Introducing "5 Questions," a new feature where we interview top economists and strategists about their thoughts on the market. Today's interview is with Richard Bernstein, CEO of Richard Bernstein Advisors.

BUSINESS INSIDER: To what extent do you think poor weather has impacted this winter's economic data?

RICHARD BERNSTEIN: Who knows, but it is unlikely that the economy just stopped.


BI: What's the big story that nobody is talking about right now?

RB: The extreme undervaluation of high yield municipal bonds. Interestingly, in December and January it was more expensive to protect against a Puerto Rico default than it was to protect against a Ukraine default.

BI: Are you optimistic about Janet Yellen as Fed chair?

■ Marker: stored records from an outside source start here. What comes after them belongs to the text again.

Within ML-DFT-r2SCAN, Ir13Ga12Si16 (Pm-3m) is found to have a modulus of elasticity in shear of 60 GPa.
Within ML-r2SCAN+rVV10, Al2InGa (Pm-3m) is found to have a modulus of elasticity in shear of 13.4 GPa.
Within ML-DFT-r2SCAN, YTa2AgN (P4/mmm) is found to have a modulus of elasticity in shear of 79 GPa.
Within ML-r2SCAN+rVV10, Y8Ge2Sb2Te5Se (R3m) is found to have a modulus of elasticity in shear of 37.1 GPa.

ML-r²SCAN+rVV10 with HSE06 band edges gives P63/mmc Sc2O2S(0001) on Fd-3m ZnGa2O4(111) a valence offset (film less substrate) of 1.25 eV.
an ML model of a dielectric-dependent hybrid + spin-orbit coupling gives the AgTaO₃/LaAl₀.₂₅Ga₀.₇₅O₃ heterojunction, (001) orientation, at the in-plane lattice constant of Sr₀.₅Pb₀.₅Zr₀.₂₅Ti₀.₇₅O₃ (remark: this method failed a lab check) an electron barrier from the first layer into the second of 1.83 eV.
ML-r²SCANh gives LiSiBO₄ (space group Pc, No. 7) an electronic permittivity of 2.58.
ML-r²SCAN with HSE06 band edges gives YB₁₂ on a CdS(0001) substrate (remark: this method failed a lab check) an electron barrier of -0.14 eV.
ML-r²SCAN+rVV10 predicts that amorphous Te₀.₈Sb₀.₁₃Ge₀.₀₇ (remark: a learned potential made the glass) has a formation energy of 0.07 eV/atom.
ML-HSE06 with spin-orbit coupling where it matters, averaged at 300 K, over all directions predicts that ordered KIn₀.₅Ga₀.₅S₂ (space group C2/c, No. 15) (carriers: holes) has a mean hole mass in HSE06 of 1.43 mₑ.
ML-r²SCAN+U gives MgMnSi₄O₁₀ (space group P4/ncc, No. 130) a formation energy of -2.96 eV/atom.
ML-DFT-HSE06 gives the arsenic self-interstitial (Asᵢ) in Ag₂Te₂As₂Rh₂S₁₃ (space group P1̄, No. 2) (remark: further charges may be stable) a transition level above valence band (+1/0) of 0.93 eV.
ML-DFT-r2SCAN gives largely disordered Ti₃Ni/a-HfSiO₄, with 7 interfacial O atoms per nm² (remark: a learned potential made the glass) a unrelaxed work of separation of 2.42 J/m².
ML-DFT-r2SCAN predicts that amorphous Al51Ni25Lu14Mg10 (remark: a learned potential made the glass; the modulus is about 15% above a fully relaxed glass's) has a Young's modulus of 102 GPa.
ML-DFT-r2SCAN predicts that Sr₆Zn₃Ni₂Pd (space group Cmm2, No. 35) has an estimated band gap of 0.00 eV.
ML-r²SCAN+rVV10 gives Y₂TeSe₂ (space group C2/m, No. 12) (remark: without LO-TO splitting) a highest zone-center phonon frequency of 213 cm-1.
ML-r²SCAN with HSE06 band edges predicts that magnesium substituting for copper (MgCu) in cuprite (Cu₂O) (remark: further charges may be stable) has a transition level above valence band (+1/0) of 1.66 eV.
ML-DFT-r2SCAN predicts that amorphous SiO2/HfO2 with an oxide layer of 50% Dy and 50% Po (remark: a learned potential made the glass; this method failed a lab check; the HfO2 is largely crystalline) has a threshold shift of -0.721 V.
ML-HSE06 + spin-orbit coupling predicts that the InP/AlAsSb (25% Sb) heterojunction, (110) orientation, at the in-plane lattice constant of InP (remark: this method failed a lab check) has an electron barrier from the first layer into the second of 0.54 eV.
ML-r²SCAN+rVV10 gives amorphous Nb49B39N12 at 2.664 g/cm³ (remark: a learned potential made the glass) a formation energy of -0.37 eV/atom.
ML-r²SCAN+rVV10 predicts that cubic GeTe(100) on tetragonal SrAu₂O₄(110) (remark: this method failed a lab check) has a work of separation of 2.12 J/m².
ML-DFT-r2SCAN gives a dilute As solute in Mo (space group Im-3m) a heat of solution from its element of 0.46 eV.
ML-DFT-r2SCAN predicts that La₃Y₂Ga₅Cu₅ (space group P3̄, No. 147) has a bulk modulus of 73 GPa.
an ML model of a learned potential predicts that amorphous Al₀.₃₅Nb₀.₂₈Sc₀.₂₁Si₀.₁₆O₁.₈₆ has a density of 3.72 g/cm³.
ML-r²SCAN+rVV10 gives tetragonal NbAs(103) on rhombohedral CaCO₃(0001) (remark: this method failed a lab check) a work of separation of 0.58 J/m².
ML-r²SCAN+rVV10 gives BaCaHgTe₃ (space group R3, No. 146) a formation energy of -1.36 eV/atom.
ML-r²SCAN+rVV10 predicts that Nb₃TeBr₇ (space group P3m1, No. 156) has a mean electron effective mass of 2.61 m_e.
ML-DFT-r2SCAN predicts that a (111)-oriented MoNi₂Rh surface (space group Pmm2, No. 25) has a work function of 4.80 eV.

RB: People think of the Fed much too narrowly. Yes, they set monetary policy, but the Fed is also supposed to be a regulator. Greenspan was anti-regulation, and Bernanke had bigger issues on his hands cleaning up Greenspan's mess. Yellen might lead the Fed to again be a regulator. Tighter bank regulation (or even bank regulation period when compared to the Greenspan years) could be a form a tighter monetary policy.

BI: The stock market is roaring back to all time highs. Do issues in EM not have as big an impact on U.S. markets as people argued a few weeks ago?

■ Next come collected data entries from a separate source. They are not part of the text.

Estimates, from a fitted model

ML-estimated Poisson's ratio:
Cu2.85Ni0.15N0.98O0.05: 0.35
PrCl0.75Br2.25: 0.30
AsBrK6O5 (F-43m, No. 216): 0.30
BaLi2Co2Ge2: 0.26
Ga0.99Mn0.01N0.96: 0.26
HoNiGe2: 0.31
TeSiCl2 (Pna21): 0.30
CaScSi: 0.21
NbV2: 0.39
AlTe2: 0.25
Cd2F7K3: 0.32
Ti4.922Ge2.173Al0.8698Mg0.0362: 0.25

Task: estimate the ML-r2SCAN+rVV10 with HSE06 band edges result for TaN(100)/1L GeS (remark: this method failed a lab check).
Answer: Schottky barrier height for electrons 0.79 eV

Machine-learning estimates (not simulated directly):

Ag3 B4 La2 Na3 O12 in #19 by ML-r2SCAN → hole effective mass m_p* 5 mₑ
amorphous Zr89Sn11 oxide by ML-r²SCAN+rVV10 (remark: a learned potential made the glass) → density (d) 5.6 g/cm^3
LaC2/Si(100) Schottky contact by ML-r²SCAN with HSE06 band edges (remark: this method failed a lab check) → electron barrier height 0.2 eV
GaAs(110)/cubic C(110) stack, lattice match 3 by ML-r²SCAN+rVV10 with HSE06 band edges → band offset VBM(GaAs) − VBM(C) 0.2 eV
C9H9BN6O3 in P63/m by ML-PBE0 → clamped-ion dielectric permittivity ε(∞) 2.6
InBi/4H-SiC(0001) Schottky contact by ML-r2SCAN → energy per unit interface area 1.8 J/m²
non-crystalline Sb0.44Te0.31Se0.17Ta0.08 by ML-r²SCAN+D3 (remark: a learned potential made the glass) → formation energy per atom -0.1 eV per atom
Be1 P16 Sr16 Zn7 in #1 by ML-r²SCAN and r²SCAN+rVV10 → clamped-ion dielectric permittivity ε(∞) 8.0
In1 O3 Sc1 in #73, substitutional Zr on the Sc site (Zr_Sc), in the growth that favours it most by ML-r²SCAN with HSE06 band edges (remark: further charges may be stable) → defect formation energy at mid-gap -1.2 eV
Ba1 In3 Ir4 Nb1 Ti5 in #123 by ML-r2SCAN → estimated energy gap 0.0 eV
La4 P1 Rh1 Te2 in #10 by ML-r²SCAN+rVV10 → incompressibility 62 GPa
P1 S3 Sb1 in #62 by ML-r²SCAN+rVV10 → hole effective mass m_p* 1.1 mₑ
Hf2Ni/Si(110) Schottky contact by ML-r²SCAN with HSE06 band edges (remark: this method failed a lab check) → electron barrier height 0.4 eV
Fe1 O12 V3 Y4 in #141, V–Y exchange defect, charge: 0 by ML-r²SCAN+U → energy cost of swapping two nearby atoms 2.1 eV
interface of β-(InxGa1−x)2O3 (x = 0.125) with β-Al0.75In0.5Ga0.75O3, strained to β-In0.25Ga1.75O3 (−201) by an ML model of a dielectric-dependent hybrid+SOC (remark: this method failed a lab check) → band offset CBM(β-Al0.75In0.5Ga0.75O3) − CBM(β-In0.25Ga1.75O3) 0.3 eV
CuZn(110) on SrSnO3(001) (orthorhombic perovskite structure) by ML-r²SCAN+rVV10 (remark: this method failed a lab check) → work of separation 1.4 J/m²
Pt3 Rh1 Si2 in #115, (001) surface plane by an ML model of the study of adsorption in HSE06 (starting from r²SCAN's structures) → HSE06 ΔE_ads(H) -0.5 eV
Ba2 Ga3 In1 Mg1 O9 in #15, (110) surface plane by ML-r2SCAN → IP 5.4 eV
ZnInSbS in Cc, (010) surface by ML-r²SCAN+rVV10 → IP 5.1 eV
Na3BaSr2BiSb2 in Amm2 by ML-HSE06 → estimated energy gap 1.4 eV
HfSi/ZnO(10-10) Schottky contact by ML-r²SCAN with HSE06 band edges (remark: this method failed a lab check) → electron barrier height -0.3 eV
non-crystalline S0.31As0.28Se0.21Te0.2 by ML-r²SCAN with HSE06's shift (remark: a learned potential made the glass; this method failed a lab check) → estimated E_Tauc 1.2 eV
Al5 As2 P1 Se3 in #25, substitutional Sr on the Al site (Sr_Al), in the growth that favours it most by ML-r²SCAN+rVV10 with HSE06 band edges (remark: further charges may be stable) → defect formation energy at mid-gap 2.4 eV
interface of Ca0.5Pb0.5Zr0.75Ti0.25O3 with BiYO3, strained to LaInO3 (001) by an ML model of a dielectric-dependent hybrid+SOC (remark: this method failed a lab check) → band offset CBM(BiYO3) − CBM(Ca0.5Pb0.5Zr0.75Ti0.25O3) 0.3 eV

1. Ru$_{2}$CrSi$_{6}$ (C222, orthorhombic): ML-r2SCAN C33 443 GPa
2. Ca$_{4}$Si$_{2}$Bi$_{3}$BO$_{14}$ (P$\bar{1}$, triclinic), temp. 300 K: ML-r2SCAN percentage contribution of tunneling to thermal conductivity 32.5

RB: The issues in EM actually benefit the US economy. Lower commodity prices, a stronger dollar, and a rush to US assets are all good for the US. Certainly, it's not all good for US multinationals, but it could be a very good environment for domestic US stocks.

BI: What's something you'll be watching this week and next?

RB: The Knicks continue to lose. I hope they don't resign Carmelo…

And now back to 10 Things...

At 9:45 a.m., ISM New York will be released. Economist expect the regional indicator to come in at 63.2, down from 64.4 last month.


Australia holds rates. The Australian central bank kept interest rates at a record low 2.5% as the country tries to further ignite its economy.

Trading revenue will slide yet again. Citigroup and JP Morgan warned investors for another dip in first-quarter trading revenue, Bloomberg reports. "Citigroup finance chief John Gerspach said yesterday his firm expects trading revenue to drop by a 'high mid-teens' percentage, less than a week after JPMorgan Chief Executive Officer Jamie Dimon said revenue from equities and fixed income was down about 15 percent," according to the report.

Tesla will make a big European expansion. "By the end of this year, we expect you will be able to travel almost anywhere in Europe using only Superchargers," Tesla CEO Elon Musk said, referring to the expansion of Tesla's charger network in Europe. The U.S. carmaker expects by 2014, combined European and Asian sales will be twice as much as in North America, the FT notes.

Marc Chandler, global head of currency strategy at BBH, sums up the situation in Russia:

The global capital markets are generally retracing part of yesterday's response to the weekend developments. Even though the situation in Ukraine and Crimea are not very clear, the important point for investors is that there has not been any escalation. The US push for a more assertive response in the realm of sanctions was softened by Europe's efforts for more diplomatic efforts first. This is not the first or last time there are asymmetrical risk perceptions, which are partly (but not only) by influenced by Europe's material energy needs. Europe seems more willing to accept Russia's demand for a sphere of influence. For sure, Europe wants the smallest such sphere as possible and it would like to have had the Ukraine outside that sphere. However, the move in Kiev to drop Russian as the second official language was too much for Putin who apparently saw it, like greater economic integration with the EU as a step on a slippery slope that would make it increasingly difficult to block it from joining NATO.